Maximal Couplings for Finite State Markov Chains
Jack Hanke (UCONN), Aenea Ferguson (Withmore College)
We continued a research line from last year and worked on explicit constructions for maximal coupling and properties of maximal couplings, such as uniqueness (under reasonable assumptions) or being Markovian. Our main results provide a simple algorithm for the construction of a maximal coupling, a result which can be deferred from existing and more general results, and an investigation of uniqueness of the distributions of the marginal processes under some conditions on the coupling.
Quasistationary Distributions for the Invasion and Voter model
Van Hovenga (U of Colorado, Colorado Springs), Edith Lee (U of Michigan)
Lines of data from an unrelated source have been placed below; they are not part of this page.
DFT results

formula & symmetry & functional & volume per atom [Å3/atom] \\
\hline
hexagonal Ca-Hg compound CaHg2 & #191 & r2SCAN & 25.2 \\
monoclinic vanadium technetium oxide V2TcO5 & #15 & r2SCAN+U & 10.7 \\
DFT results

r²SCAN predicts that As substituting for Ge (next to 1 C) in Ge5Si9C2 [Pmm2] (1 in 20) has an energy of substitution of 0.58 eV.

LAK predicts that RuPdP [F-43m, #216] has a mean density of states in a window of roughly ±0.4 eV centred on EF of 0.421 states/eV per atom.

optB88-vdW gives NaTaOCl4 [C2/m, #12] an electron effective mass of 1.11 m_0.

r²SCAN+D3(BJ)-ATM+SOC predicts that a neutral Sn vacancy in Ca3Sn [P63/m] (24-atom cell) has a mean density of states in a window of roughly ±0.4 eV centred on EF of 0.623 states/eV per atom.

r²SCAN predicts that CrAsTe(001) [P213, #198] (film 12.5 angstroms in thickness) has an electron affinity χ of 4.65 eV.

HSE gives Ga3PAsSb [Cmc21] a theoretical minimum direct band gap of 1.029 eV.

r²SCAN gives Mn substituting for Ni (next to 12 Ni) in Pd3Ni5 [R-3m] (5% Mn) a mean density of states in a window of roughly ±0.4 eV centred on EF of 0.884 states/eV per atom, a spin polarization around the Fermi energy of -66.51 %, a net magnetic moment of the simulation cell (spin only) of 22.04 μ_B and a maximum site-projected spin moment of 3.692 μ_B.

r²SCAN gives Fe4PdNi5 [Pmmm, #47] a mean density of states in a window of roughly ±0.2 eV centred on EF of 0.604 states/eV per atom, a spin polarization around the Fermi energy of -54.78 % and a maximum site-projected spin moment of 3.001 μ_B.

GGA-PBEsol gives BaCu2HfSe4(100) [I222, #23] (film 12.6 angstroms in thickness) a theoretical Eg of 1.06 eV.

MACE-MPA-0 (machine-learned potential) gives a neutral Co vacancy in Sc2Co6B [Fm-3m] (36-atom cell, from the pure elements) a ΔEf of 1.12 eV.

PET-MAD-S 1.6 (machine-learned potential) predicts that GeSi8C(11-20) [R3m, #160] (film 3.7 angstroms in thickness) has a surface energy of 0.95 J m-2.

HSE predicts that the (110) surface of RuSn4 [Ccce] (11.0 Å film) has a theoretical Eg of 0.00 eV.

rev-vdW-DF2 gives a neutral Bi antisite on the Cu site (Bi_Cu) in Pd9Cu2Bi [P4/mmm, #123] (24-atom supercell, elemental reference states) (remark: doubtful: it includes the strain energy of another functional's geometry) a ΔEf of -0.40 eV.

r²SCAN gives an In-for-Sn substitution (In_Sn) in CuSnBi [F-43m, #216] (1-in-8 replacement) (remark: doubtful) an energy of substitution of -0.46 eV.

HSE gives a Sb-for-Ir substitution (Sb_Ir) in IrAl3 [P63/mmc, #194] (doped with 25% antimony) a mean density of states in a window of roughly ±0.4 eV centred on EF of 0.204 states/eV per atom.

PBEsol+D3(BJ) gives Hg3Zn12S3As2Se10 [Cm] (middle pair) (remark: doubtful) a net magnetic moment of the simulation cell (spin only) of 0.000 μ_B.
Simulation summary

FePO4 (C222) by r²SCAN => density 1.69 g/cm³, cohesive energy 5.31 eV/atom [expt.: FePO4 (phase not stated): density = 3.04 g/cm³]
Sc2Mn3Fe (No. 63) by r²SCAN => volume 16.0 Å³/atom
FrGdV2O7 (No. 160) by r²SCAN => formation energy -2.88 eV/atom
cadmium oxalate (No. 141) by HSE06 => calculated band gap 6.38 eV
ordered GdMg0.5Hg0.5 (No. 225) by r²SCAN => calculated band gap 0.00 eV
thallium oxychloride (No. 59) by rev-vdW-DF2 => formation energy -0.78 eV/atom
beryllium silicate (No. 82) by HSE06 => formation energy -2.79 eV/atom [expt.: Be2SiO4 (phenakite, R-3): formation enthalpy = -2145.6 kJ/mol, or -3.1768 eV/atom (298.15 K)]
ordered Cs0.75Rb0.25Br (No. 221) by HSEsol => volume 45.3 Å³/atom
First-principles data

* monoclinic TaNbW2B2 (space group Pm, #6): PET-OMat-S (machine-learned potential) max. Γ phonon freq. (computed cell) 713.7 cm-1
* trigonal Ga5Sb3N6As2 (space group P3m1, #156), at the lattice parameters of Ga5Al3N6As2: MACE-MPA-0 (machine-learned potential) lowest optical phonon frequency at Γ (imaginary shown as negative) -55.86 cm-1
* tetragonal Ga2Al4P3As3 (space group P-4m2, #115): DFT-LDA V/N 21.1 A^3/atom
* monoclinic silver gallium sulfide (space group Cc, #9): DFT-LDA computed smallest direct gap 0.822 eV; vs experiment: AgGaS2 (chalcopyrite, I-42d): band gap = 2.68 eV
* Au2Al2Se3Te (space group C2), at 2 GPa: DFT (r2SCAN) (remark: without LO-TO splitting) highest-frequency Γ mode without LO–TO splitting 375 cm-1
* Sr2Fe2OS2H2 (space group I4/mmm): PBEsol+SOC net spin moment 0.86 μB/atom
* orthorhombic Na2AlI3 (space group Immm, #71): WC ΔEf -0.97 eV per atom
* La3YO (space group Pm-3m), at 0.5 GPa: DFT (r2SCAN) a-axis length 5.177 Å, crystal density 6.244 g/cm^3, mean distance to the closest neighbouring atom 2.803 Å, min. O–1NN distance 2.588 Å, distance from O to its farthest first-shell neighbor 2.588 Å, (V − V0)/V0 -0.943 %
* monoclinic Cu2MgSiSeTe3 (space group Cm, #8): DFT (PBEsol) computed smallest direct gap 0.667 eV
* orthorhombic In2Ga3P3Te2Se (space group Pmm2, #25): HISS V/N 25.4 A^3/atom
* Al5N3O3 (space group Pmm2): DFT-LDA V/N 11.1 A^3/atom
* orthorhombic InGa4As2Sb3 (space group Imm2, #44), -1% biaxial strain parallel to (001): MACE-MPA-0+D3(BJ) (machine-learned potential) (remark: without LO-TO splitting) highest-frequency Γ mode without LO–TO splitting 242 cm-1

In this project we examined QSDs for a more general class of interacting particle systems than those studied last year. Our specific focus was on the invasion model, where unlike the voter model on complete bipartite graphs, this induces high-level of disorder and which turns out to be a harder model to study. Our work focused on the following aspects:
- Simulation of the QSD. This is a non trivial problem because we’re trying use find probabilities obtained by conditioning on events with geometrically vanishing probabilities.
- Numerical calculation of the QSD.
- Rigorous study of the rate of convergence to consensus. Unlike the voter model that has a closed-form formula for this quantity, here we had to resort to perturbation theory for nonnegative matrices.
This work was continued and completed in MCREU `21.